* Passage provided *
________________________________________

21. As has already been noted, when the First-tier Tribunal, Immigration and Asylum Chamber grants permission to appeal to the Upper Tribunal only on limited grounds, a notice (IA68) is (or ought to be) sent with the limited grant, informing the applicant for permission that he or she may “apply to the Upper Tribunal for permission to appeal on a point of law arising from the First-tier Tribunal’s decision on any ground on which permission has been refused”.  A reading of rule 25(4)(b) and (5) of the 2005 Rules makes it evident that form IA68 is the means by which FTTIAC ensures compliance with those provisions of the Rules.  In the present case, form IA68 was not sent out with the Designated Judge’s grant of permission, limited to ground 3.  As the Upper Tribunal noted in its grant of permission on grounds 1 and 2, the Designated Judge failed to make clear that his grant was on limited grounds only.  Had the Designated Judge done so, the applicant for permission would have realised that, in order to seek permission on grounds 1 and 2, she needed to apply to the Upper Tribunal for permission to appeal on those grounds.  As Mr Parkinson indicated on 4 April, the Practice Directions of the Senior President of February 2010 state that the form to be used for applying to the Upper Tribunal for permission to appeal to that Tribunal is that for the time being specified on the relevant website. That is form UT1.

________________________________________

* Task requirements *
List every form, set of rules and practice direction that the passage above on the tribunal appeal refers to by name.

________________________________________

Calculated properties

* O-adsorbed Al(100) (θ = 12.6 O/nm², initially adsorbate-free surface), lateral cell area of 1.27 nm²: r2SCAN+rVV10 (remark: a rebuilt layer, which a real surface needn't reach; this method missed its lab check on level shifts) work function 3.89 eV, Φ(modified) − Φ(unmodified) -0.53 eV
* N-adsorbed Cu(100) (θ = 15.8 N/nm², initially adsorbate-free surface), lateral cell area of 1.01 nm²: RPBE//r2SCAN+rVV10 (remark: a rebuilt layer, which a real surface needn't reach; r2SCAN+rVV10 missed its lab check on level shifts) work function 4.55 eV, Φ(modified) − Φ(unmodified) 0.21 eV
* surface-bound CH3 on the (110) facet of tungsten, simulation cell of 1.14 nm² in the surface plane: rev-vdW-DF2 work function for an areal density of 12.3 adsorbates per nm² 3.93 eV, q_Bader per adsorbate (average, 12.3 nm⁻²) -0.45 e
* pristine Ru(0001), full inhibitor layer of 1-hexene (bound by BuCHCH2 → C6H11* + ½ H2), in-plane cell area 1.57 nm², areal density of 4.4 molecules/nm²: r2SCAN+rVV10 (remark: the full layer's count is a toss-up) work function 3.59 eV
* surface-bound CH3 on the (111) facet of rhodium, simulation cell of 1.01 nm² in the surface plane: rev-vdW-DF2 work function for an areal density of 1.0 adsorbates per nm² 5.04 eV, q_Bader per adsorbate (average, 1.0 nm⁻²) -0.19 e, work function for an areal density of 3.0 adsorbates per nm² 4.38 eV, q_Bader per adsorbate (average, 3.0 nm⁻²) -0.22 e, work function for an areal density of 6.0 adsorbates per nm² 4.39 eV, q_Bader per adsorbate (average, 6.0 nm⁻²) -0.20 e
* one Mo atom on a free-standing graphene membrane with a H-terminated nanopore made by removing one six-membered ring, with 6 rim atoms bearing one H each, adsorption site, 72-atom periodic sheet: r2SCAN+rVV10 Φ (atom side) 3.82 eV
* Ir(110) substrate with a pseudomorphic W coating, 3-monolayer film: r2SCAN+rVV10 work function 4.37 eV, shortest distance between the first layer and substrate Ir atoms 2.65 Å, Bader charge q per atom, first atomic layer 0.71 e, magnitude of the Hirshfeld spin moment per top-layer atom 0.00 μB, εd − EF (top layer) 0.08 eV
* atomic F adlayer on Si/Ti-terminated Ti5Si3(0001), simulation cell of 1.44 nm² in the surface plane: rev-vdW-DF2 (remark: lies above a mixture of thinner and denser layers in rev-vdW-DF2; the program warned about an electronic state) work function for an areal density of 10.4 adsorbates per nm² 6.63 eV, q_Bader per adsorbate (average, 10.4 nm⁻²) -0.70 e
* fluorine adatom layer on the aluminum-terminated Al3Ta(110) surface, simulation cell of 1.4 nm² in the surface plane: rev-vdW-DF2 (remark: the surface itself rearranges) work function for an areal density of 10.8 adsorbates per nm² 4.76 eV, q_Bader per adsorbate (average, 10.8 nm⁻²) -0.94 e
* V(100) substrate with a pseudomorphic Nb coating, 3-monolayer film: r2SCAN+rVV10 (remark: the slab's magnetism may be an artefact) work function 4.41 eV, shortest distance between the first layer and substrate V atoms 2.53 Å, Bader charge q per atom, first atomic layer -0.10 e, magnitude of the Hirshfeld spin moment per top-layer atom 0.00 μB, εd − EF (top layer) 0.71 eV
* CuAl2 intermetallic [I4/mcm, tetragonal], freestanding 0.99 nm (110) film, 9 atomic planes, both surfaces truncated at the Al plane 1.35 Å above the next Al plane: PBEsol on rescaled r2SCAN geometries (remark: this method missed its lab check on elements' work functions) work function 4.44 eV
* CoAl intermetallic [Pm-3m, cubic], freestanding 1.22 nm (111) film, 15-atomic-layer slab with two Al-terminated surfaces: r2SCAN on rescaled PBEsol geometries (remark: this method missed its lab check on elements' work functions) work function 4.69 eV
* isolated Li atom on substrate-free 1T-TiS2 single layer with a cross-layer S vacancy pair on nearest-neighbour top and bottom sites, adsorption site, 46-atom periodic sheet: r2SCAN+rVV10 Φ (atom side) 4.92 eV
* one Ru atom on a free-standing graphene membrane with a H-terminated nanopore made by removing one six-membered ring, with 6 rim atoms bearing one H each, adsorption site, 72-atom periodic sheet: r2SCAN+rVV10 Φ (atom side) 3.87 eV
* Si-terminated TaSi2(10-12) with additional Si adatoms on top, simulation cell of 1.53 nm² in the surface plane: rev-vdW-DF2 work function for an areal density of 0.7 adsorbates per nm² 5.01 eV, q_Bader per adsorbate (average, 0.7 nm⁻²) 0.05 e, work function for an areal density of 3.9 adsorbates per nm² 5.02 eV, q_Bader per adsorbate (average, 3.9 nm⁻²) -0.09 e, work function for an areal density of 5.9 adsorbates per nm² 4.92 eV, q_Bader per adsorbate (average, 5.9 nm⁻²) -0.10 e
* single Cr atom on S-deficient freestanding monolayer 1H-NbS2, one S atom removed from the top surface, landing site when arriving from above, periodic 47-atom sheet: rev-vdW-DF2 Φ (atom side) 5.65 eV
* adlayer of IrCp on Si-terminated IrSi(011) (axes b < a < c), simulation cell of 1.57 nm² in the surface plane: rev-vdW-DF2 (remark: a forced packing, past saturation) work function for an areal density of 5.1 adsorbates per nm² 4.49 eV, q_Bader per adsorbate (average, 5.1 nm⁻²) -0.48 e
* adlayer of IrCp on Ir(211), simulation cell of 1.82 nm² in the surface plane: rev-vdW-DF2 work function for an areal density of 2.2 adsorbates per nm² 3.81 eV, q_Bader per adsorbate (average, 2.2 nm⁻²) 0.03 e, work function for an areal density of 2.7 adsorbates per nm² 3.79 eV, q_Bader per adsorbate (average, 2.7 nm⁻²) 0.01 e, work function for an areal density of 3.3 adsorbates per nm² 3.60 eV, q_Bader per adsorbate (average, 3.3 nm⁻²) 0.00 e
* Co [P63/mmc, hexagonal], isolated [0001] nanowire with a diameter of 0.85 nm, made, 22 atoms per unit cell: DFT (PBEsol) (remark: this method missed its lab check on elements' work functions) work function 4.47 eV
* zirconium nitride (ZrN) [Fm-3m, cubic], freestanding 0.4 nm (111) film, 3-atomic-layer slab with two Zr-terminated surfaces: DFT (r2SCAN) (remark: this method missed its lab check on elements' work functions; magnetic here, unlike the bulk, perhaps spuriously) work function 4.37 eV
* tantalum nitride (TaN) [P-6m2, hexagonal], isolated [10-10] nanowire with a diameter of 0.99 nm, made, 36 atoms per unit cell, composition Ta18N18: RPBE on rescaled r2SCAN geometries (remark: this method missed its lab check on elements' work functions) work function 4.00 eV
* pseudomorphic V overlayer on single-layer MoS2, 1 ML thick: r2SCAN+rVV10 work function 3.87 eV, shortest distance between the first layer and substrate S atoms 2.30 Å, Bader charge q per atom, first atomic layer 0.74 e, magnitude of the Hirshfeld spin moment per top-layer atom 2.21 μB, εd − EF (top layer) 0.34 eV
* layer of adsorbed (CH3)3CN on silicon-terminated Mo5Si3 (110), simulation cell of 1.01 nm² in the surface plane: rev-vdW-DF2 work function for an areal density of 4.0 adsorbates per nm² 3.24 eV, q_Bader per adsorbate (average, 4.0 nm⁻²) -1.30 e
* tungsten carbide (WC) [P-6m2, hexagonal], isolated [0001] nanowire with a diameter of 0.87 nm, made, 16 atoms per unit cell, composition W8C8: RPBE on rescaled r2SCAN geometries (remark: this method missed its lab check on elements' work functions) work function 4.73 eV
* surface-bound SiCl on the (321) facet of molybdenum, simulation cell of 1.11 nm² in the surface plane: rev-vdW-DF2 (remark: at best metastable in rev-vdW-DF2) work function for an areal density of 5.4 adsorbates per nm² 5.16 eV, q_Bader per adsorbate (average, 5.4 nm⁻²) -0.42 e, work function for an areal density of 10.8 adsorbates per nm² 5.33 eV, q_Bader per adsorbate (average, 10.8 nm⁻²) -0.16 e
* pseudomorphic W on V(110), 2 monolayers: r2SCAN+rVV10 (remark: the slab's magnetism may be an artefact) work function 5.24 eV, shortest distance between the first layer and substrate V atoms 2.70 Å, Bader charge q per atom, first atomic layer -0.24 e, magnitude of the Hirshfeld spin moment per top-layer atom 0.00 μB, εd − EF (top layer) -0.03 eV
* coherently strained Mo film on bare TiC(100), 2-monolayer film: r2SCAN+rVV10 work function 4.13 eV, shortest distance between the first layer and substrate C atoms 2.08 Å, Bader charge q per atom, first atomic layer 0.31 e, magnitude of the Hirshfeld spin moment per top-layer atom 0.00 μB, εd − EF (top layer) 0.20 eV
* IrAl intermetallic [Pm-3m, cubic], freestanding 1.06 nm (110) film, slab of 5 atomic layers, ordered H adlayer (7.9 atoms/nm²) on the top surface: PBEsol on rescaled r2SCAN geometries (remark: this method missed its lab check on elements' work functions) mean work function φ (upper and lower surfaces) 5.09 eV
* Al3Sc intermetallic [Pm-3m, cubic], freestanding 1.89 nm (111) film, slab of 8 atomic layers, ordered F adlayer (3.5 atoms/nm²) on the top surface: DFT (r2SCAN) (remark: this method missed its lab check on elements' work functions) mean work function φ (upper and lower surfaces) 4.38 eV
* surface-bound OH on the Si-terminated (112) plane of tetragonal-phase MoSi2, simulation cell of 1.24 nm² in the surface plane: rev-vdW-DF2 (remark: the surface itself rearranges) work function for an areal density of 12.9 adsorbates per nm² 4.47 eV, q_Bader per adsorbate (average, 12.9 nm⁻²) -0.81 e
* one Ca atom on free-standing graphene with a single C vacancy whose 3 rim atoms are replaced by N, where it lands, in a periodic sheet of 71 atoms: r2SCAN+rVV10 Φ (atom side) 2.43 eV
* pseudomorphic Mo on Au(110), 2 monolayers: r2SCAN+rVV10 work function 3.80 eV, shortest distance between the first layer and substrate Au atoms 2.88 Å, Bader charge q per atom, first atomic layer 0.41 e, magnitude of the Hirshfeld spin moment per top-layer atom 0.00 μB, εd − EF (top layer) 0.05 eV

________________________________________

* Completed exercise *
- Form IA68
- The 2005 Rules (rule 25(4)(b) and (5))
- The Practice Directions of the Senior President of February 2010
- Form UT1